I first got interested in real estate investing when I was a commodity futures broker on the east coast of Florida twenty years ago. I did what everyone did. I went to a seminar. The promoter of the seminar soon went to jail and I joined the huge crowd of people that knew you could not invest in real estate. I was lucky enough to have a disaster in my conventional real estate dealing show me the big picture.
Maryan and I had bought a home in Boca Raton and when we decided to move back to Pinellas County (Tampa Bay area) we had become aware that the home we bought was a mile away from where a garbage burning incinerator was to be built. The person who sold us the house may have known about the plans, but we did not. When we were ready to sell everyone knew and we could not sell the house.
We left the house with a Realtor and moved to Palm Harbor to start a new business. Not real estate. Months later the Realtor called to say a “nice young couple” wanted to buy our house and wanted us to finance it. We were terrified because we had learned the conventional wisdom that banks make mortgage loans and people get the loans. But it was sell that way or not sell for a long time, so we did the financing.
It eventually worked out, the people, who really were a nice young couple, refinanced a couple of years later and I was fascinated with creative real estate. We bought a couple of foreclosures, which were pretty big in the late 80’s as they are now, that needed very little work and sold with owner financing, since we had learned thatfinancing moved houses fast and finally bought a really ugly house to do our first real rehab.
The house cost about $17,000 and we paid about $12,000 to fix it up and quickly leased it with an option to buy at $50,000. The tenant buyer was paying us $550 a month. I thought this was terrific. I had never seen anything like this in the stock market or commodities market.
We thought this was pretty good until a mortgage broker we know, let’s call her “Mary,” mostly because that is her real name, approached us and said.
“Forget taxes, repairs and insurance for simplicity and tell me what your rate of return is?”
“And would you be interested if I could show you how to make a LOT more, and if I do will it is okay if I make a profit too?”
“Sure,” we said. “If it is really rented all year (and it may not be) we will have $6,600 in rent and since we have about $30,000 of our own money in it, the return is 22 per cent a year and we will make some more off the back end when the tenants refinance and cash us out.”
“So, if I were to loan you the $30,000 that you have in it at 8 , you would pay me $2,400 a year, a whole lot more than what I can make off of CDs, you would have an income of $4,200 and you would have all of your money back so you could buy and renovate another house and your return of $4,200 on a zero investment would be better than 22 per cent.”
We thought that was pretty convincing logic. We took the loan and everything went well until the tenants refinanced and cashed us out. WE had to take another check of a little under $20,000, on what was now a zero investment. But we decided we could get used to it.

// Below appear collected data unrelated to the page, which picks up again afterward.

When Ag2La2SiZn [P3m1, no. 156] is calculated with DFT-PBEsol, the density of states within about 0.2 eV of the Fermi energy is 0.890 states/eV per atom, the G_VRH is 11.64 GPa, the Hill-averaged Young's modulus is 33.12 GPa, the elastic constant C11 is 131.6 GPa, the elastic constant C12 is 63.57 GPa and the elastic constant C13 is 56.53 GPa.

We ran optB88-vdW on the Co-Pt-Mn compound Co3PtMn4 [Im-3m, no. 229] and found that its density of states within about 0.2 eV of the Fermi energy is 0.708 states/eV per atom, its spin polarization near EF is 80.87 % and its highest spin magnetic moment among all atomic sites is 3.179 Bohr magnetons.

When the scandium palladium sulfide ScPd5S [P4/mmm, no. 123] is calculated with hybrid DFT (HSE06) (remark: doubtful: the average over energy may be far from the value at the Fermi level itself, and can even change the other way), the density of states within about 0.2 eV of the Fermi energy is 0.345 states/eV per atom.

We ran LAK on the Zr-Al compound Zr2Al [P6_3/mmc, no. 194] (lattice parameters set to Ti2Al values) and found that its density of states within about 0.2 eV of the Fermi energy is 0.642 states/eV per atom.

When the Ag-Zr-Au compound AgZr2Au3 [P4/mmm, no. 123] is calculated with hybrid DFT (HSE06), the density of states within about 0.2 eV of the Fermi energy is 0.776 states/eV per atom.

We ran TM on the tantalum nickel silicide TaNiSi [F-43m, no. 216] (-2% (001) biaxial strain) and found that its density of states within about 0.2 eV of the Fermi energy is 0.685 states/eV per atom, its ⟨vF⟩ is 3.999 10⁵ m/s, its ΔE vs. the undeformed cell is 12.28 meV atom⁻¹ and its mean biaxial stress (tension positive) is -6.581 GPa.

We ran DFT-PBEsol on Co2Cu2In2TiZr [P-4m2, no. 115] (-0.8% (110) biaxial strain) and found that its density of states within about 0.2 eV of the Fermi energy is 0.910 states/eV per atom, its ΔE vs. the undeformed cell is 0.985 meV atom⁻¹ and its mean biaxial stress (tension positive) is -1.273 GPa.

When the titanium bismuth telluride TiBiTe2 [P-6m2, no. 187] is calculated with DFT (r2SCAN), the density of states within about 0.2 eV of the Fermi energy is 0.409 states/eV per atom, the ⟨vF⟩ is 5.418 10⁵ m/s, the spin polarization near EF is 34.36 % and the highest spin magnetic moment among all atomic sites is 0.703 Bohr magnetons.

When alpha-Ti (+1.8% [0001]/[11-20] shear strain) is calculated with WC, the density of states within about 0.2 eV of the Fermi energy is 1.178 states/eV per atom and the ⟨vF⟩ is 2.588 10⁵ m/s.

When Ca2PtPd [P4/mmm] is calculated with DFT-PBEsol, the density of states within about 0.2 eV of the Fermi energy is 0.286 states/eV per atom, the ⟨vF⟩ is 6.455 10⁵ m/s, the G_VRH is 27.01 GPa, the Hill-averaged Young's modulus is 72.04 GPa, the elastic constant C11 is 104.3 GPa and the elastic constant C12 is 62.51 GPa.

When the hafnium niobium nitride HfNbN [Cmmm, no. 65] is calculated with HISS, the density of states within about 0.2 eV of the Fermi energy is 0.395 states/eV per atom.

When the Gd-Fe compound GdFe2 [F-43m, no. 216] is calculated with MS-B86bl, the density of states within about 0.2 eV of the Fermi energy is 1.001 states/eV per atom, the spin polarization near EF is -55.41 % and the highest spin magnetic moment among all atomic sites is 7.155 Bohr magnetons.

When TiTaCu [P4/nmm] (at 6 GPa) is calculated with DFT-PBEsol, the density of states within about 0.2 eV of the Fermi energy is 0.875 states/eV per atom.

We ran DFT (r2SCAN) on the Hf-Ir-Cu-In compound HfIrCuIn [F-43m, no. 216] and found that its density of states within about 0.2 eV of the Fermi energy is 0.557 states/eV per atom, its ⟨vF⟩ is 4.739 10⁵ m/s, its polarization-averaged intraband plasma energy is 4.591 eV and its ⟨ρλ⟩ (orientational average) is 11.94 10⁻¹⁶ Ω m².

We ran HSEsol on the magnesium palladium antimonide Mg2Pd3Sb [P-3m1, no. 164] and found that its density of states within about 0.2 eV of the Fermi energy is 0.293 states/eV per atom.

When the Mg-Cu-Zn compound MgCuZn [Pm, no. 6] is calculated with DFT (r2SCAN), the density of states within about 0.2 eV of the Fermi energy is 0.221 states/eV per atom.

When TaNb2Al [P4/mmm] is calculated with DFT-PBEsol, the density of states within about 0.2 eV of the Fermi energy is 0.620 states/eV per atom, the G_VRH is 72.08 GPa, the Hill-averaged Young's modulus is 190.1 GPa, the elastic constant C11 is 255.1 GPa, the elastic constant C12 is 148.5 GPa and the elastic constant C13 is 124.7 GPa.

When the yttrium zirconium nitride Y2ZrN3 [I4/mmm, no. 139] is calculated with SCAN, the density of states within about 0.2 eV of the Fermi energy is 0.180 states/eV per atom.

When the yttrium zirconium nitride YZr2N3 [I4/mmm, no. 139] (+1% (001) biaxial strain) is calculated with AM05, the density of states within about 0.2 eV of the Fermi energy is 0.273 states/eV per atom, the ΔE vs. the undeformed cell is 3.778 meV atom⁻¹ and the mean biaxial stress (tension positive) is 5.125 GPa.

We ran DFT-PBEsol on the Ca-Ag-La compound Ca2Ag3La [P4/mmm, no. 123] and found that its density of states within about 0.2 eV of the Fermi energy is 0.821 states/eV per atom, its polarization-averaged intraband plasma energy is 4.507 eV, its intraband plasma energy for polarisation parallel to the basal plane is 4.761 eV, its Drude plasma energy ħω_p along the c axis is 3.952 eV, its ⟨ρλ⟩ (orientational average) is 12.40 10⁻¹⁶ Ω m² and its ρ0λ within the basal plane is 11.23 10⁻¹⁶ Ω m².

When the Ti-Cd compound Ti2Cd [I4/mmm, no. 139] (lattice parameters set to Ti2Ir values) is calculated with hybrid DFT (HSE06), the density of states within about 0.2 eV of the Fermi energy is 0.437 states/eV per atom and the ⟨vF⟩ is 4.800 10⁵ m/s.

When AlAsGa4Sb4 [R3m, no. 160] is calculated with SOGGA, the density of states within about 0.2 eV of the Fermi energy is 0.034 states/eV per atom.

We ran DFT-PBEsol on SrLaCu2As2 [P-3m1] and found that its density of states within about 0.2 eV of the Fermi energy is 0.348 states/eV per atom, its G_VRH is 50.18 GPa, its Hill-averaged Young's modulus is 124.0 GPa, its elastic constant C11 is 169.6 GPa, its elastic constant C12 is 52.32 GPa and its elastic constant C13 is 41.63 GPa.

When the V-Au compound VAu4 [I4/mmm, no. 139] (+3% (001) biaxial strain) is calculated with optB88-vdW, the density of states within about 0.2 eV of the Fermi energy is 0.674 states/eV per atom.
{"compound": "reaction Ru(C2H5)Cp(CO)2* → RuCp(CO)2* + C2H5* on Ru(10-15)", "method": "rev-vdW-DF2", "remark": "this method missed its lab check", "reaction barrier measured from the adsorbed reactant [eV]": 1.07, "apparent activation barrier, referenced to the gas-phase reactant [eV]": -2.42}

DFT results

r²SCAN gives a neutral vacant Au site (Va_Au) in La2AuCu2 (#127) (30-atom supercell, referenced to the pure elements) a formation enthalpy of 2.1 eV. r²SCAN gives a neutral vacant Ni site (Va_Ni) in TiNbNi (#46) (24-atom supercell, referenced to the pure elements) a formation enthalpy of 2.3 eV. r²SCAN+rVV10 predicts that a neutral interstitial H atom (H_i) in face-centered cubic rhodium metal (27-atom supercell, referenced to the pure elements) (remark: doubtful: it includes the strain energy of another functional's geometry) has a formation enthalpy of 0.2 eV. vdW-DF-C09 gives neutral antisite Na on the Sn sublattice (Na_Sn) in Na10SrSn12 (#217) (46-atom supercell, referenced to the pure elements) (remark: doubtful: it includes the strain energy of another functional's geometry) a formation enthalpy of 1.2 eV. BEEF-vdW gives a neutral vacant Se site (Va_Se) (4-fold site) in PbCdZn6Se8 (#111) (32-atom supercell, referenced to the pure elements) (remark: doubtful: it includes the strain energy of another functional's geometry) a formation enthalpy of 2.1 eV. PBEsol predicts that a neutral vacant vanadium site (Va_V) (site 2 of 4) in V8GaC4 (#2) (26-atom supercell, referenced to the pure elements) has a formation enthalpy of 3.8 eV. PBEsol predicts that a neutral In vacancy (site 1 of 3) in In2GaP3 (Pmm2) (24-atom cell, from the pure elements) (remark: doubtful) has a formation enthalpy of 4.0 eV. PBEsol predicts that a neutral vacant Se site (Va_Se) (site 4 of 6) in CdHg2Zn3Se6 (#25) (24-atom supercell, referenced to the pure elements) has a formation enthalpy of 2.7 eV.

Mary suggested we should “walk the mortgage.” That means we shifted the mortgage to another property so Mary could continue to received the8 per cent interest and we did not have to come up with the $30,000 to pay her off. So the check we got was really closer to $50,000 than $20,000.
I always think of this early experience when people tell me that real estate is risky. It is and thousands and thousands of people who considered themselves to be real estate investors have gone through terrible stress, foreclosure and bankruptcy. But as we said at the beginning of the first article in this series. “there are real estate investments and then there are real estate investments.
Many of those recently departed investors bought at full price when the market was high and hoped the market would go up so they could re sell and make a profit. That only worked when the market is going up. When it stopped, they lost substantial amounts of money.
Being a partner of a person rehabbing a property bought below the market may have less risk than outright speculation, but it still has risk. There are always a variety of things that can go wrong.
Even the strategy that Mary showed us has its risk, but it seems to me it is less than most of the vehicles available for investment of any kind. You cannot buy IBM below the market price because the stock certificates are torn and get paid for taping them back together. You stand a pretty good chance of getting paid for fixing houses that need repair and are selling below market because most other people think it will cost a lot more to fix than we have found to be the case.
Author Resource:
George K. Beardsley has been buying, renovating, and renting homes in the Tampa Bay area for two decades. Like most real estate investors, he never started out to be in real estate. He has a bachelor's and master of arts in Journalism, was awarded the Bronze Star Medal for service as a combat intelligence officer in Viet Nam and was a reporter for the Chicago Tribune before becoming a stock and commodity broker and commodity trader in Chicago. Now out of the securities industry for two decades, he works to resolve customer complaints by chairing arbitration panels for investors who have disputes with their stock brokers under the auspices of the Financial Industry Regulatory Authority (FINRA). He has written two Mini Books on the use of options in securities markets and was an editor for the book publishing firm of Dow Jones Irwin and has contributed articles for securities and commodity industry magazines. He holds a Florida Real Estate Broker's License and is the broker of Advanced Realty Team, Inc., Dunedin, Fl and has just finished writing "911 for http://landlords.com " a eBook to show landlords how to rent houses fast for more money. Visit the Advanced Web site at http://www.1Gr8Deal.com .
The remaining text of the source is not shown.